I have 2 spark jobs which connect to Cassandra using the spark-cassandra connector. https://github.com/datastax/spark-cassandra-connector

First job uses Kafka to stream data in Spark and process in real time. After processing each message, it saves the message to Cassandra.

Second job is a batch job which is deployed every 10 seconds to read data from cassandra.

So, one streaming spark job is writing the data to a Cassandra keyspace and other batch job is deployed again and again to read data from the SAME keyspace. My question is:

Can you open 2 sessions from 2 spark jobs to read/write the same keyspace ?

Note: I am also using the same username/password to connect to cassandra from both spark jobs.

1
Do you want the Batch job to be cumulative or just the last 10 Seconds?RussS
I want it to be Commulative.Behroz Sikander

1 Answers

0
votes

I found the solution. The problem had nothing to do with Cassandra. My Spark cluster had very limited resources. All of the resources were taken by my streaming job. When I deployed my batch job, there were no resources to allocate and my job was in waiting state. Once the other job was done, my batch job was able to run.

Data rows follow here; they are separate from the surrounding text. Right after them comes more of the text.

Relaxed structures from a DFT study of a free-standing 1.14 nm thick (110) film of WSi2 (I4/mmm); 5 atomic layers

They can include metastable forms, forms that only their symmetry keeps from distorting, and reference structures, such as a clean host or a free molecule. Many lattices were held, and may come from another functional.

A film (10 Si and 5 W atoms), relaxed in PBEsol:
15
Lattice="4.5148 0 0 2.227 3.9273 0 0 0 24.1" pbc="T T F"
Si 2.283 1.33 7.475
Si 4.459 2.598 7.475
W 0 0 7.625
Si 1.117 0.651 9.762
W 3.371 1.964 9.812
Si 5.625 3.277 9.762
W 0 0 12.05
Si 2.243 1.307 12.05
Si 4.499 2.621 12.05
Si 1.117 0.651 14.338
W 3.371 1.964 14.288
Si 5.625 3.277 14.338
W 0 0 16.475
Si 2.283 1.33 16.625
Si 4.459 2.598 16.625

A film (10 Si and 5 W atoms), relaxed in r2SCAN:
15
Lattice="4.5148 0 0 2.227 3.9273 0 0 0 24.1" pbc="T T F"
Si 2.282 1.329 7.474
Si 4.46 2.598 7.474
W 0 0 7.62
Si 1.115 0.65 9.76
W 3.371 1.964 9.807
Si 5.627 3.278 9.76
W 0 0 12.05
Si 2.246 1.308 12.05
Si 4.496 2.619 12.05
Si 1.115 0.65 14.34
W 3.371 1.964 14.293
Si 5.627 3.278 14.34
W 0 0 16.48
Si 2.282 1.329 16.626
Si 4.46 2.598 16.626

I changed the configuration of both of my spark jobs to use only 1 core and 1 gb of RAM for driver/executor. Now, both of my jobs run in parallel without any issue. Both jobs are using the same username/password to connect to Cassandra and one job is writing to cassandra while the other job is reading from the same keyspace.

Replication factor for my keyspace is 1.

Since, my batch job was hanging, I thought that the problem must be with Cassandra because I am reading/writing to same keyspace. This was my first time interacting with cassandra so ....